Assuming he becomes a U.S. Olympic team member next year, Bergoust will be required to sign a USOC code-of-conduct agreement, which includes specific policies on wearing official team apparel that are strictly enforced.
Ranked No. 1 in the world going into the Salt Lake City Games in three months, he is one of the most in-demand American winter athletes. He recently became a spokesman for Samsung's essay contest, Spirit of Sport, which will identify five winning tributes to influential mentors. Bergoust said he will make pre-Games appearances for Coca-Cola and Eastman Kodak. He also is under contract to Bieffe helmets, Gateway, skiwear manufacturer Marker and Volkl, a ski maker.
Dueling apparel sponsorship is not a new issue for the U.S. Olympic movement. It dates to the 1992 Summer Olympics, when the basketball Dream Team avoided wearing Reebok attire because some of its high-profile members, including Michael Jordan, were Nike endorsers.
At the same Salt Lake summit Bergoust attended, members of the U.S. short-track speed skating team appeared at a news conference in street clothes, not team warm-ups, in deference to the wishes of Nike, their apparel sponsor. Nike also has an apparel deal with the U.S. women's ice hockey team, which is creating tension between the sport's national governing body and USOC officials.

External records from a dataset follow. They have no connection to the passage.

Estimates, from a fitted model

Columns: ML-estimated work function [eV]; ML-estimated formation enthalpy [eV atom⁻¹]; ML-estimated Debye temperature [K]; ML-estimated room-temperature thermal conductivity [W/(m K)]; ML-estimated Hill shear modulus [GPa]
Fe2.397Cd0.0588Mn0.5292S4: 5.1 -0.62 370 3.81 38
Si0.61Ge0.39: 4.9 -0.05 490 73 61
Yb3Cr4Sb11: 4.2 -0.45 220 3.69 34
Zn0.81Ge1.19N2 (P63mc): 5.2 -0.39 580 26.3 100
CuC0.952Br0.03N0.952O0.97: 5.3 -0.30 210 1.80 8
Ta3Pd: 4.4 -0.19 270 9.2 90
IrMn7: 4.6 -0.14 400 10.8 80
NaSb2Fe2: 3.2 -0.16 200 2.95 16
# Neural-network predictions for materials that may not exist

compound; space group; case; functional; remark; result
Cu3PSe2S2; C2; -; ML-DFT-r2SCAN; -; bulk modulus B0 79 GPa
amorphous silicon yttrium zirconium oxide (Y/(Si+Y+Zr) = 0.32, Zr/(Si+Y+Zr) = 0.07); -; -; ML-r2SCAN+rVV10; a learned potential made the glass; formation energy per atom (E_form) -3.30 eV/atom
a-SiO2/a-HfO2 interface with Lu–W oxide interlayer (cation ratio 50:50); -; -; ML-DFT-r2SCAN; "a learned potential made the glass; this method failed a lab check; the HfO2 is largely crystalline"; threshold voltage shift -0.099 V
a-Ti–Ge–Si (36 at.% Ti, 25 at.% Ge and 39 at.% Si); -; -; ML-DFT-r2SCAN; a learned potential made the glass; total dielectric constant (electronic + ionic) 18.7
tetragonal SrAl2SnAs4; I-4; -; ML-r2SCANh; -; static εr 15.7
ZrVSi on ZnO(000-1); -; -; ML-DFT-r2SCAN; -; interface energy per unit area -2.84 J m-2
MoN on an AlSb(110) substrate; -; -; ML-DFT-r2SCAN; -; interface energy per unit area -2.91 J m-2
Ag2ZrS3; Cc; -; ML-DFT-r2SCAN; without LO-TO splitting; highest phonon wavenumber at q = 0 (without LO–TO splitting) 345 cm⁻¹
amorphous zirconium lanthanum hafnium oxide (La/(Zr+La+Hf) = 0.12, Hf/(Zr+La+Hf) = 0.09); -; -; ML-r2SCAN+rVV10; a learned potential made the glass; mass density 5.97 g/cm^3
monoclinic Hf8P7; C2/m; neutral vacant phosphorus site (Va_P), P-rich limit; ML-DFT-r2SCAN; -; E_f 3.61 eV
PdGeSe4; P2/m; neutral Se vacancy, Se-rich; ML-r2SCAN+D4; -; E_f 1.11 eV
tetragonal Zn2SnSe4; I-4; tin-site arsenic (As_Sn); ML-DFT-HSE06; further charges may be stable; (0/+1) donor level above the valence band 1.11 eV
monoclinic tin diselenide (SnSe2); P2_1/c; (100)-oriented surface; ML-r2SCAN+rVV10; -; ionization energy 6.17 eV
tetragonal Al2SbAs; I-42d; antimony-site carbon (C_Sb); ML-r2SCAN+rVV10 with HSE06 band edges; further charges may be stable; (-1/0) acceptor level above the valence band 0.03 eV
amorphous hafnium yttrium aluminum titanium oxide (Y/(Hf+Y+Al+Ti) = 0.23, Al/(Hf+Y+Al+Ti) = 0.06, Ti/(Hf+Y+Al+Ti) = 0.03); -; -; ML-r2SCAN+rVV10; a learned potential made the glass; mass density 8.11 g/cm^3
rhombohedral La3O3Po(10-11) surface; R-3; -; ML-DFT-r2SCAN; -; E_surf 0.63 J m-2
Ba2Hf3Zn2GaN2; Pm-3m; (221) surface; ML-DFT-r2SCAN; -; E_surf 1.00 J m-2
orthorhombic SnReO4Cl; Pmn2_1; -; ML-DFT-r2SCAN; -; predicted VBM–CBM gap 3.00 eV
trigonal LiTi3Se8C8; P3m1; -; ML-DFT-r2SCAN; -; formation enthalpy -0.50 eV/atom
orthorhombic Ti2CdGe(102) surface; Pmma; -; ML-DFT-r2SCAN; -; E_surf 1.38 J m-2
tetragonal Hg4BeSe5; I-4; selenium-site bromine (Br_Se); ML-DFT-HSE06; further charges may be stable; (0/+1) donor level above the valence band 0.60 eV
amorphous aluminum phosphorus oxide (P/(Al+P) = 0.14); -; -; ML-DFT-r2SCAN; a learned potential made the glass; total dielectric constant (electronic + ionic) 7.44
triclinic MoCd7Ge8As12P4; P1; -; ML-DFT-r2SCAN; -; bulk modulus B0 63 GPa
orthorhombic La2CuMnSe5; Cmc2_1; neutral vacant lanthanum site (Va_La), La-rich limit; ML-DFT-r2SCAN; -; E_f 6.89 eV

# Machine-learning estimates (not first-principles results)

S in Ta at 700 K | ML-DFT (r2SCAN) | free energy of segregation to grain boundaries -2.32 eV
N in Ta at 400 K | ML-DFT (r2SCAN) | free energy of segregation to grain boundaries -1.34 eV
In in the Ag matrix (T = 500 K) | ML-DFT (r2SCAN) | free energy of segregation to grain boundaries -0.13 eV
Mg in the Pt matrix (T = 550 K) | ML-DFT (r2SCAN) | free energy of segregation to grain boundaries 0.02 eV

| crystal | method | remark | result |
|---|---|---|---|
| Ba0.5Pb0.5Hf0.25Ti0.75O3–LaScO3 heterointerface, coherently strained to (001)-oriented NdGaO3 | an ML model of a dielectric-dependent hybrid with spin–orbit coupling | this method failed a lab check | VBO (Ba0.5Pb0.5Hf0.25Ti0.75O3 − LaScO3) 0.7 eV |
| β-Ga1.75Al0.25O3–β-Al0.75In0.5Ga0.75O3 heterointerface, coherently strained to (−201)-oriented β-Al0.5In0.25Ga1.25O3 | an ML model of a dielectric-dependent hybrid with spin–orbit coupling | this method failed a lab check | VBO (β-Al0.25Ga1.75O3 − β-Al0.75In0.5Ga0.75O3) -0.3 eV |
| CaHfO3–BaSnO3 heterointerface, coherently strained to (001)-oriented La0.5Bi0.5In0.5Y0.5O3 | an ML model of a dielectric-dependent hybrid with spin–orbit coupling | this method failed a lab check | VBO (CaHfO3 − BaSnO3) 0.2 eV |
| La0.5Bi0.5Al0.5Sc0.5O3–Ca0.5Sr0.5TiO3 heterointerface, coherently strained to (001)-oriented SrTiO3 | an ML model of a dielectric-dependent hybrid with spin–orbit coupling | this method failed a lab check | VBO (La0.5Bi0.5Al0.5Sc0.5O3 − Sr0.5Ca0.5TiO3) 0.6 eV |
| BaTi0.5Zr0.5O3–SrSnO3 heterointerface, coherently strained to (001)-oriented Y0.5Bi0.5ScO3 | an ML model of a dielectric-dependent hybrid with spin–orbit coupling | this method failed a lab check | VBO (BaZr0.5Ti0.5O3 − SrSnO3) 0.6 eV |
| PbHfO3–KNbO3 heterointerface, coherently strained to (001)-oriented PbSnO3 | an ML model of a dielectric-dependent hybrid with spin–orbit coupling | this method failed a lab check | VBO (PbHfO3 − KNbO3) 0.6 eV |
| β-AlGaO3/β-AlIn0.25Ga0.75O3 on β-Ga2O3(−201) | an ML model of a dielectric-dependent hybrid with spin–orbit coupling | this method failed a lab check | VBO (β-AlGaO3 − β-AlIn0.25Ga0.75O3) -0.1 eV |
| Ba0.5Sr0.5Sn0.25Ti0.75O3–Ba0.5Pb0.5Sn0.5Ti0.5O3 heterointerface, coherently strained to (001)-oriented GdScO3 | an ML model of a dielectric-dependent hybrid with spin–orbit coupling | this method failed a lab check | VBO (Ba0.5Sr0.5Sn0.25Ti0.75O3 − Ba0.5Pb0.5Sn0.5Ti0.5O3) -0.4 eV |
Compound & Symmetry & System & Theory & Remark & Result \\
\hline
TiNbMnFeSb2 & No. 24 & - & ML-r2SCAN meta-GGA & - & predicted energy band gap 0.0 eV \\
magnesium cadmium beryllium telluride (MgCd2BeTe4) & No. 121 & neutral Te monovacancy (V_Te), Te-rich chemical potentials & ML-r2SCAN+rVV10 & - & formation energy E_f 2.8 eV \\
amorphous La58Hf29Zr11Si2 oxynitride with 16% N & - & - & ML-r2SCAN+rVV10 & a learned potential made the glass & formation energy per atom -3.4 eV/atom \\
ordered CaZr0.5Ti0.5O3 & No. 11 & neutral O monovacancy (V_O), O-rich chemical potentials & ML-r2SCAN meta-GGA & - & formation energy E_f 6.1 eV \\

Machine-learning estimates for real and hypothetical materials (not simulated directly).

[ML-r²SCAN] magnesium scandium sulfide (MgSc₂S₄) (space group P6̄c2, no. 188): CBM effective mass = 0.7 m_e
[ML-r²SCAN] Be3CdTe2S2 (space group Fmm2): CBM effective mass = 0.4 m_e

crystal	symmetry	system	theory	remark	result
Ag2In2Te3S	C2, no. 5	-	ML-r2SCAN+rVV10	-	stiffness matrix element C12 40 GPa
K3ScAs2	Ibam, no. 72	-	ML-r2SCAN+rVV10 shifted to the HSE06 gap	-	Δn(λ → ∞) 0.14
RaN	C2/m, no. 12	-	ML-DFT (r2SCAN)	-	specific heat c_v at 298 K 0.20 J g⁻¹ K⁻¹
ErNb15Al12Ga6Cu3	P4/mmm, no. 123	-	ML-DFT (r2SCAN)	4f moments left out	charge-current spin polarization P_j 0 %
ZnCu2AgGa2	P-3m1	-	ML-DFT (r2SCAN)	-	interband ε_2 at 0.75 eV 34
BaRaZr2O6	I4mm, no. 107	neutral zirconium monovacancy (V_Zr), Zr-rich	ML-DFT (r2SCAN)	-	defect formation energy without geometry optimisation 18 eV
Al2Tl2Te2MoF16	Imma, no. 74	-	ML-r2SCAN+U	-	highest spin moment in any atom-centred sphere 1.2 μ_B
AgZnPO4	Pna2_1, no. 33	-	ML-hybrid DFT (HSE06)	-	refractive index 1.7
DyMn3H2ClO5	Pnma, no. 62	at 300 K	ML-DFT (r2SCAN)	-	median group velocity of heat-carrying phonons 2.4 km s⁻¹
Sr3FeVReO9	P-3m1, no. 164	-	ML-DFT (r2SCAN)	-	volume 12 Å^3/atom
GaSb/In0.625Al0.375As0.375Sb0.625 on InP0.6875Sb0.3125(001)	-	-	ML-HSE06 with spin–orbit coupling	-	predicted bandgap of In0.625Al0.375As0.375Sb0.625 0.7 eV
V2GaPt	P4/mmm, no. 123	-	ML-DFT (r2SCAN)	-	d(log moment)/d(log volume) 2.8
NaLi₂CeSb₂ (P3̄m1, trigonal) | ML-r²SCAN+rVV10 (remark: without LO-TO splitting) | highest-frequency Γ mode without LO–TO splitting: 346 1/cm
Ca₂MoO₄ (Fd3̄m, cubic) | ML-r2SCAN meta-GGA (remark: without LO-TO splitting) | highest-frequency Γ mode without LO–TO splitting: 708 1/cm
Sc₃TiO₆ (Ia3̄, cubic) | ML-r²SCAN+U (remark: without LO-TO splitting) | highest-frequency Γ mode without LO–TO splitting: 658 1/cm
Cu₂S (Pnma, orthorhombic) | ML-r2SCAN meta-GGA (remark: without LO-TO splitting) | highest-frequency Γ mode without LO–TO splitting: 332 1/cm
RbTi₈CdN₅ (space group C2/m, No. 12), (111̄) slab by ML-DFT-r2SCAN → γ_surf 1.27 J m⁻²
La₃AuGeS₇ (space group P6₃, No. 173), interchange of one Au atom and one Ge atom, charge: 0 by ML-DFT-r2SCAN → site-exchange energy for two neighboring atoms 2.88 eV
Sr₂RhCo₃Ge₄ (space group P4̄m2, No. 115) by ML-DFT-r2SCAN → intraband plasma frequency 2.61 eV
C10Br8N6Bi2Zn (space group Cmce) by ML-DFT-HSE06 → estimated band gap 3.44 eV
Nd3FeGaS7 (space group P6_3), Nd-on-Fe antisite defect, optimal growth conditions for forming the defect by ML-r2SCAN with HSE06 band edges (remark: further charges may be stable) → formation energy with the Fermi level at midgap 1.86 eV
a-Si–B–Ga–O (20.5 at.% Si, 8.3 at.% B, 7.2 at.% Ga and 64.1 at.% O) by ML-r2SCAN+rVV10 (remark: a learned potential made the glass) → modulus of elasticity in tension 53 GPa
HgBeSe₂ (space group P4₁2₁2, No. 92) by ML-r2SCAN and r2SCAN+rVV10 → static k value 14.0
WMoS4 (space group P-3m1), Yb on W's site, in the growth that favours it most by ML-r2SCAN+rVV10 with HSE06 band edges (remark: further charges may be stable) → formation energy with the Fermi level at midgap 3.59 eV
Ba2Mg3Ni3O8 (space group P1), O vacancy, in the growth that favours it most by ML-r2SCAN with HSE06 band edges (remark: further charges may be stable) → formation energy with the Fermi level at midgap 1.45 eV
CsRbHfF₆ (space group P6̄2m, No. 189), at 300 K by ML-DFT-r2SCAN → phonon thermal conductivity of the isotopically pure crystal 0.76 W m-1 K-1
SrMg3SiN4 (space group I41/a), As on Si's site by ML-DFT-HSE06 (remark: further charges may be stable) → transition level ε(1+/0) measured from the VBM 3.19 eV
K₆OSe₂ (space group Cmce, No. 64) by ML-r2SCAN+U and PBEsol+U → static k value 9.0
K3NbO4 (space group P-1), W on Nb's site by ML-r2SCAN with HSE06 band edges (remark: further charges may be stable) → transition level ε(1+/0) measured from the VBM 4.20 eV
amorphous SiO₂–HfO₂ dielectric stack incorporating a layer of Ti–Lu–O with cation fractions of 75% Ti and 25% Lu by ML-DFT-r2SCAN (remark: a learned potential made the glass; this method failed a lab check; the HfO2 is largely crystalline) → ΔV_th -0.063 V
Pt(111) deposited on SnS₂(0001) by ML-r2SCAN+rVV10 (remark: this method failed a lab check) → interface separation energy 1.35 J m⁻²
Mg₂CdWO₆ (space group P2₁, No. 4), at 300 K by ML-DFT-r2SCAN → phonon thermal conductivity of the isotopically pure crystal 3.4 W m-1 K-1
I4/mmm Sr4P2O(101) on P63/mmc LaSeF(0001) by ML-r2SCAN+rVV10 with HSE06 band edges → valence-band edge of Sr₄P₂O above that of LaSeF 1.33 eV
ErPt₂Sn (space group P6₃/mmc, No. 194) by ML-DFT-r2SCAN → intraband plasma frequency 4.90 eV
bilayer Nb3IrS8 by ML-r2SCAN+rVV10 (remark: this method failed a lab check) → separation work 0.354 J m⁻²
Hf2Ga on GaAs(001) by ML-DFT-r2SCAN → interface energy 0.22 J m⁻²
palladium monocarbide (space group P3m1, No. 156), interchange of one C atom and one Pd atom, charge: 0 by ML-DFT-r2SCAN → site-exchange energy for two neighboring atoms 4.62 eV
MgBr₂(0001)/HfGeO₄(112) interface by ML-r2SCAN+rVV10 with HSE06 band edges → valence-band edge of MgBr₂ above that of HfGeO₄ 0.82 eV
monolayer SnO on Au(100) by ML-r2SCAN+rVV10 → energy per unit area to separate the interface into unrelaxed slabs 1.31 J m⁻²
amorphous Te43Pb33Nb19Si5 oxide by ML-DFT-r2SCAN (remark: a learned potential made the glass) → ε_s 22.1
film of hexagonal Pt₂Si₃ (0001) on orthorhombic BaAg₂ (112) by ML-r²SCAN+rVV10 (remark: this method failed a lab check) => ideal work of separation (W_sep) 2.01 J m-2
P6/mmm NbAu2(10-10) on Ibam Na3AgO2(001) by ML-r²SCAN+rVV10 (remark: this method failed a lab check) => ideal work of separation (W_sep) 2.43 J m-2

# Machine-learning estimates for possibly hypothetical materials (not simulated directly)

ML-DFT-r2SCAN gives Ag5VCrBi (Pmm2, #25) a bulk elastic modulus of 89 GPa.
ML-DFT-r2SCAN predicts that Zr2Be5B4 (Fmmm, #69) has a bulk elastic modulus of 168 GPa.
ML-DFT-r2SCAN gives Ca2HgGa (Imm2, #44) a bulk elastic modulus of 40.6 GPa.
ML-DFT-r2SCAN gives GaPd2Ge2 (P4/nmm, #129) a bulk elastic modulus of 113 GPa.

ICE DARLING: U.S. figure skater Sarah Hughes, 16, who recently won Skate Canada, upstaging world champion and fellow U.S. competitor Michelle Kwan, will become a spokeswoman for Capezio, a manufacturer of dance and skating apparel. Terms of the deal were not disclosed.
Hughes' father, John, a lawyer, handles her endorsement and promotional inquiries. The family has not hired an agent and is said to be declining commercial opportunities to shelter Hughes from distraction as she emerges as an Olympic medal contender.
Among evolving athletes, "sometimes agents can do more harm than good if they don't handle it just right," said Nova Lanktree, president of Lanktree Sports Celebrity Network, a broker of corporate appearances. "Having an agent doesn't always fit the Olympic athlete profile."
RING TOSSES: Mark Lewis, chief fund-raiser for the Salt Lake City Winter Games organizing committee, hosts more than 700 visitors Tuesday and Wednesday when the SLOC conducts its final corporate sponsor workshops before the Games. Attendees range from global sponsors to suppliers and licensees. Lewis said one of the sessions will provide "a very extensive briefing on security." ... An International Olympic Committee panel overseeing Salt Lake's 2002 preparations has made its final inspection visit. Swiss IOC member Marc Hodler applauded "the way organizers responded to the new realities imposed upon them by 11 September." Salt Lake Games chief Mitt Romney sent a letter to national Olympic committees worldwide to reinforce statements that the Games will be prepared to counter terrorism threats. He pledged up to 7,000 security agents from federal, state and local agencies supported by several thousand more U.S. military personnel.